Inflation in Uruguay during March reached 0.58% accumulating 4.74% in the first quarter and 9.73% in the last twelve months, which is seen as 'positive' and an indication that recent measures to contain prices are 'being successful', according to Economy minister Mario Bergara.
The latest release from the stats office, INE, with March's 0.58% represents a significant drop from February's 1.66% and January's 2.44% which set all alarms ringing.
A year ago March inflation was 0.66% with 3.59% in the first quarter and 8.54 for the twelve months of 2013.
INE specifies that Education in March was up 2%; food and non alcoholic beverage, 1.42% and transport 1.38%. However communications were down 4,45%, as was leisure and cultural activities, 1.08%.
Keeping inflation below 10% is crucial for the Uruguayan government since the double digit index means all mid and long term salary agreements with Uruguay's strong unions automatically drop and a new round of negotiations re-opens.
March is the first month in which the result of special inflation contention measures were agreed and include a list of 'agreed prices' for a number of basic goods with the supermarkets and main stores, plus the elimination of VAT for fruit and vegetables that were the most volatile items during an exceptionally rainy summer with scarce sunshine.
Likewise government monopoly utilities such as power, drinking water, communications, also eliminated 23% VAT on bills, and fuel prices were frozen.

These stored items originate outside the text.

Computed values

Crystal  Symmetry  Case  Theory  Remark  Result  lab value
Zr3FeSe6  R-3  -  DFT-r2SCAN  -  magnetic moment per atom 0.3 μB per atom  -
Lu2OIBr  C2/m, monoclinic  -  r2SCAN+D3(BJ)  -  average volume per atom 26 A^3/atom  -
HfPtGe  Pnma, orthorhombic  +1% biaxial strain parallel to (010)  DFT-PBEsol  -  strain-induced change in total energy 3.002 meV per atom; mean biaxial stress (tension positive) 2.833 GPa  -
YLuH2O2S2  Pm, monoclinic  +2.4% biaxial strain parallel to (001)  HSE06+BSE  -  reflectance R at λ = 589 nm 15.71 %; index of refraction at 589 nm 2.313  -
CSe2  Pa-3  -  MS0  -  computed direct gap E_g,dir 2.717 eV  -
Zr3Pt2Si4  C2/m, monoclinic  -  DFT-HSE06  -  electronic DOS in a window of about ±0.2 eV centered on the Fermi energy 0.191 states/eV per atom  -
tetragonal BiOBr  -  -  HSE06+D3  -  mass per unit volume 7.847 g/cm3; mean NN distance 2.599 angstrom; cell parameter a 3.897 angstrom; c-axis length 8.498 angstrom; ⟨d⟩ from the Bi site to its 4 NNs 2.313 angstrom  density = 8.08 g/cm³ (tetragonal, 298 K), a = 3.925 Å (powder)
Ti3Ru  Fm-3m, cubic  -  DFT-PBEsol  -  electronic DOS in a window of about ±0.2 eV centered on the Fermi energy 1.771 states/eV per atom; ⟨v_F⟩ 3.099 10⁵ m/s; highest spin magnetic moment among all atomic sites 0.000 μ_B; spin polarization around the Fermi energy -11.23 %  -
Hf4Se  Pm-3m, cubic  -  r2SCAN+rVV10  -  electronic DOS in a window of about ±0.2 eV centered on the Fermi energy 0.588 states/eV per atom  -
C5H12Cl2N2Pd  P212121  at 1.5 GPa  r2SCAN+rVV10  doubtful  harmonic mean of the directional hole effective masses 4.555 mₑ  -
ordered Ta0.3Nb0.7  C2/m, monoclinic  -  DFT-PBEsol  -  average volume per atom 18 A^3/atom  -
Ti2W3Ni  C2, monoclinic  -  AM05  -  electronic DOS in a window of about ±0.2 eV centered on the Fermi energy 0.931 states/eV per atom  -
Ir3PtCu  R3m, rhombohedral  at 2.5 GPa  v2-sregTM  -  electronic DOS in a window of about ±0.2 eV centered on the Fermi energy 1.098 states/eV per atom  -
C40H42  P-1, triclinic  -  rVV10  -  longest C bond length in the first coordination shell 1.508 angstrom  -
TiSnPtS6  R3, rhombohedral  -1% biaxial strain parallel to (0001)  DFT (LDA)  -  average volume per atom 19 A^3/atom  -
CsInSe  P4/nmm, tetragonal  -  optB88-vdW  -  formation energy per atom -0.9 eV per atom  -
Sr2Zn3GaSn4  P-4m2, tetragonal  -  DFT-PBEsol  doubtful  electronic DOS in a window of about ±0.2 eV centered on the Fermi energy 0.261 states/eV per atom  -
Mg3Hg3Se5Te  P3m1  -  AM05  doubtful: it includes the strain energy of another functional's geometry  formation energy per atom -0.7 eV per atom  -
Yb2Co3NiSi4  C222, orthorhombic  -  DFT-HSE06  doubtful: it includes the strain energy of another functional's geometry  formation energy per atom -0.5 eV per atom  -
A15 Nb3Al  Pm-3n  -1.5% uniaxial strain along [001]  DFT-r2SCAN  -  electronic DOS in a window of about ±0.2 eV centered on the Fermi energy 1.379 states/eV per atom; strain-induced change in total energy 0.353 meV per atom; uniaxial tensile stress (negative in compression) -2.008 GPa  -
V2Pd3  I4/mmm, tetragonal  -  revTPSS  -  electronic DOS in a window of about ±0.2 eV centered on the Fermi energy 1.013 states/eV per atom  -
bcc Ar  Im-3m, cubic  -  HSE06+BSE  -  binding energy of the first direct exciton 2.535 eV; spectral position of the lowest-energy bright exciton 7.631 eV; index of refraction at 589 nm (excitons included) 1.388  Ar (fcc, Fm-3m): exciton binding energy = 2.36 eV (Wannier series Rydberg, fitted for n >= 2); Ar (solid, Fm-3m): refractive index = 1.29 (at 488 nm, 60 K)
Ca2BiNbO6  C2/m  -  DFT-HSE06  -  formation energy per atom -2.5 eV per atom  -
P2O2Se  I4/mmm, tetragonal  -  DFT-PBEsol  -  electronic DOS in a window of about ±0.2 eV centered on the Fermi energy 0.144 states/eV per atom  -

Computed values

CSSc2 (P63/mmc)
functional: hybrid DFT (HSE06)
remark: doubtful
computed band-gap energy: 0.42 eV

Pt2SrZn3 (P6/mmm), +3.38% shear strain between [11-20] and [1-100]
functional: hybrid DFT (HSE06)
computed band-gap energy: 0.00 eV

NbPt3Ru6Ta2 (C2/m), at 2 GPa
functional: hybrid DFT (HSE06)
computed band-gap energy: 0.00 eV

Ac2Se2Te (P-3m1)
functional: LAK
computed band-gap energy: 2.47 eV

Nb (Fddd), at 9 GPa
functional: hybrid DFT (HSE06)
computed band-gap energy: 0.00 eV
experimental value: Nb (Im-3m) at ambient pressure: band gap 0 eV (a metal, no gap)

Hf2SSeTe2 (Pm)
functional: BEEF-vdW
computed band-gap energy: 0.00 eV

CdGeLi2Se2Te2 (Fmm2), +2% biaxial strain in the (010) plane, other dimensions held
functional: DFT-PBEsol
computed band-gap energy: 0.48 eV

AsAuKRb (Ama2)
functional: BLYP
computed band-gap energy: 1.08 eV

CuPt4 (I4/m)
functional: HISS
computed band-gap energy: 0.00 eV

EuInLaZn (Imm2)
functional: HSE12s
computed band-gap energy: 0.00 eV

Cl4Cs2Yb (I4/mmm), -0.75% biaxial strain in the (001) plane
functional: hybrid DFT (HSE06)
computed band-gap energy: 2.77 eV

Cd4SnS5 (I4/mmm)
functional: TM
computed band-gap energy: 0.00 eV

Li3Cu (Pmm2)
functional: hybrid DFT (HSE06)
computed band-gap energy: 0.00 eV

C6HfNbTa4 (P3m1)
functional: DFT-PBEsol
computed band-gap energy: 0.00 eV

NaLiCdTiO4 (I-4), +3% biaxial strain in the (001) plane
functional: M08-SO
computed band-gap energy: 6.85 eV

InAl7N5AsP2 (Pm), +1% uniaxial strain along [010]
functional: AM05
computed band-gap energy: 0.00 eV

Computed values

Formula, Theory, Br-Si distance in the transition state (breaking bond) [Å], Magnitude of the transition state's imaginary frequency (rigid slab) [cm-1], Net Bader charge on the adsorbate in the transition state [e], Zero-point correction to the forward barrier [eV]
"loss of one Br atom from adsorbed SiBr3I to the surface, forming SiBr2I* and Br*, on Si-terminated TiSi2 (C54) (111)", rev-vdW-DF2, 2.46, 55, -0.34, -0.02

Importers joined the agreement effective until the end of May, as long as the price of the US dollar remains relatively stable.

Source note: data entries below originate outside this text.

Simulation summary

At the LDA level, cesium sodium yttrium chloride (Cs₂NaYCl₆) (P4/mmm) (external pressure of 8 GPa) (remark: doubtful) shows a hole eff. mass (directional harmonic avg.) of 2.876 m_e.
At the rVV10 level, MoW₃Se₈ (Imm2) (+1.5% uniaxial deformation along [001]) shows a hole eff. mass (directional harmonic avg.) of 0.896 m_e, an energy difference ΔE with respect to the unstrained lattice of 2.327 meV/atom and a stress along the uniaxial loading direction (positive for tension) of 2.309 GPa.
At the PBEsol level, aluminum sulfide (Al₂S₃) (Cc) (-3% biaxial strain parallel to (001)) shows a hole eff. mass (directional harmonic avg.) of 1.311 m_e, an energy difference ΔE with respect to the unstrained lattice of 9.938 meV/atom and a ⟨σ∥⟩ (tension positive) of -2.699 GPa.
According to r²SCAN, Al₄YN₅ (I4/mmm) has a hole eff. mass (directional harmonic avg.) of 0.325 m_e.
At the r²SCAN level, MgB2H8 (P42nm) shows a hole eff. mass (directional harmonic avg.) of 1.921 m_e.
At the PBEsol level, MgPbSSe (Pmm2) (remark: doubtful) shows a hole eff. mass (directional harmonic avg.) of 0.504 m_e.
According to optB88-vdW, AlGaIn₂S₅O (Cm) (-1.2% uniaxial deformation along [010]) has a hole eff. mass (directional harmonic avg.) of 1.193 m_e.
According to PBE, Zn₂Mg₃O₅ (R3̄m) has a hole eff. mass (directional harmonic avg.) of 1.190 m_e.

CdCu2CaBa2O6 (P4/mmm) | HSE06 hybrid DFT | sizes of the largest moments within atomic spheres (Cu): 0.65 μB
Tl2SiSe2S (C2/m) | r2SCAN+rVV10 shifted to the HSE06 gap | calculated onset above band gap: 0.08 eV | onset of direct absorption at 10 per μm: 2.67 eV | direct absorption at 589 nm: 0.00 per μm | efficiency of an ideal solar cell 0.5 μm thick by direct absorption: 16.1 %
TiAgAl2 (P4/mmm) | r2SCAN meta-GGA | absorption of a small sphere in water (400 to 700 nm): 14 μm²/μm³ | absorption of a small sphere in water (700 to 1350 nm): 7.2 μm²/μm³
Mn3YbRa4O12 (R-3m) | r2SCAN+U | formation energy: -2.61 eV per atom
BaWO6Se (P21/c) | r2SCAN meta-GGA | nearest neighbours (Se–O): 1.70 Å | nearest neighbours (W–O): 1.77 Å | nearest neighbours (Ba–O): 2.74 Å
ScInO2Cl2 (Pmm2) | r2SCAN+rVV10 | electron mass within layers: 0.48 m_e | electron density of states mass: 0.55 m_e | effective density of conduction states at 300 K: 1e+19 per cm³ | distance to the next conduction band: 1.01 eV | hole mass: 1.7 m_e | hole mass within layers: 1.3 m_e
Zn3BaFr2F12 (R-3m) | r2SCAN meta-GGA | mean Bader charge (Fr): 0.97 e | mean Bader charge (Ba): 1.75 e | mean Bader charge (Zn): 1.68 e | mean Bader charge (F): -0.73 e
AlPtO2 (R-3m) | r2SCAN meta-GGA | interband ε2 (0.5 eV): 14 | interband ε2 (0.75 eV): 9.6 | interband ε2 (1 eV): 6.8 | interband ε2 (1.25 eV): 5.0 | interband ε2 (1.5 eV): 4.0 | interband ε2 (2 eV): 3.2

I believe this is a first step since the twelve month inflation has started to come down, gradually, and we believe this is significant and the result of the dialogue process, and measures agreed, with workers, business leaders, importers, so as to have a positive result, underlined Bergara during an event with government and private sector leaders.
Bergara also mentioned the fact that the Uruguayan economy last year expanded an unexpected 4.4%, an enviable percentage al world level, and this should put an end to all those voices that are anticipating that next year we'll need a deep readjustment.

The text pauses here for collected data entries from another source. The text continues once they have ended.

Computed values

DFT-PBEsol gives La$_3$PSe$_2$ [Immm] an incompressibility of 78 GPa.

EV93 predicts that a Sb-for-Te substitution (site 2 of 4) in mercury zinc telluride HgZn$_5$Te$_6$ [R3] (site fraction 1/12) has a theoretical E$_{LUMO}$ − E$_{HOMO}$ of 0.000 eV.

DFT (r2SCAN) gives the (010) face of intermetallic Au$_4$Al [Cmmm] (9.7 Å slab) (remark: doubtful) an electron work function of 4.98 eV.

DFT (LDA) predicts that a Se-for-N substitution in tantalum molybdenum nitride TaMoN [P4/nmm] (site fraction 1/8) (remark: doubtful: it includes the strain energy of another functional's geometry) has a ΔE$_{sub}$ of 5.93 eV.

MACE-MPA-0 (machine-learned potential) predicts that a two-dimensional structure of SnVS$_2$Se$_2$ [Pm] (1L) (remark: doubtful: it includes the strain energy of another functional's geometry) has a heat of formation of -0.49 eV atom⁻¹.

DFT (r2SCAN) gives the scandium copper germanide Sc$_2$Cu$_6$Ge [C2/m] a mean nearest-neighbour (NN) distance of copper for a coordination number of 9 of 2.575 Å.

hybrid DFT (HSE06) gives the titanium niobium arsenide TiNb$_2$As [I-4] (remark: doubtful: it includes the strain energy of another functional's geometry) a heat of formation of -0.64 eV atom⁻¹.

rVV10 gives PtSnMoS6 [P312] a volume of 21.6 Å³/atom.

DFT (r2SCAN) gives SrRu2Ge2 [I4/mmm] an a-axis lattice constant of 4.322 Å, a unit cell dimension c of 10.33 Å, a density of 7.489 g/cm3, a mean nearest-neighbour distance of 2.618 Å and a minimum interatomic distance of 2.431 Å.

DFT-PBEsol gives GeBi$_2$Te$_4$ [I-4m2] a volume of 32.4 Å³/atom. As measured, GeBi2Te4 (R-3m) has a volume of 29.61 Å³/atom (diffraction).

DFT (r2SCAN) predicts that intermetallic La$_2$NiAgZn [P2$_1$/m] has a DOS within ~0.4 eV of E$_F$ of 0.738 states/eV per atom.

MS-PBEl gives intermetallic Rh$_2$PtSn [P4/mmm] a DOS within ~0.4 eV of E$_F$ of 0.716 states/eV per atom.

We have a good balance between exports, investment and domestic consumption with no major macroeconomic misbalances, insisted Bergara.
However 2013 is election year in Uruguay and for the first time in several years there is a chance that the opposition could further advance and neutralize the congressional majority the ruling coalition has enjoyed.
Official data also shows that the budget deficit in the last quarter of 2013 climbed from 2.8% to 3.1% of GDP with an expanding economy. Likewise private analysts agree that with the deterioration of the economic situation in Brazil and Argentina, plus a slowdown in China, Uruguay's main trade partners, and the US cutting liquidity, things could begin to become more challenging.
More specifically regarding the 'agreed prices', official data shows that 75% of items had prices increased before the inflation contention program became effective.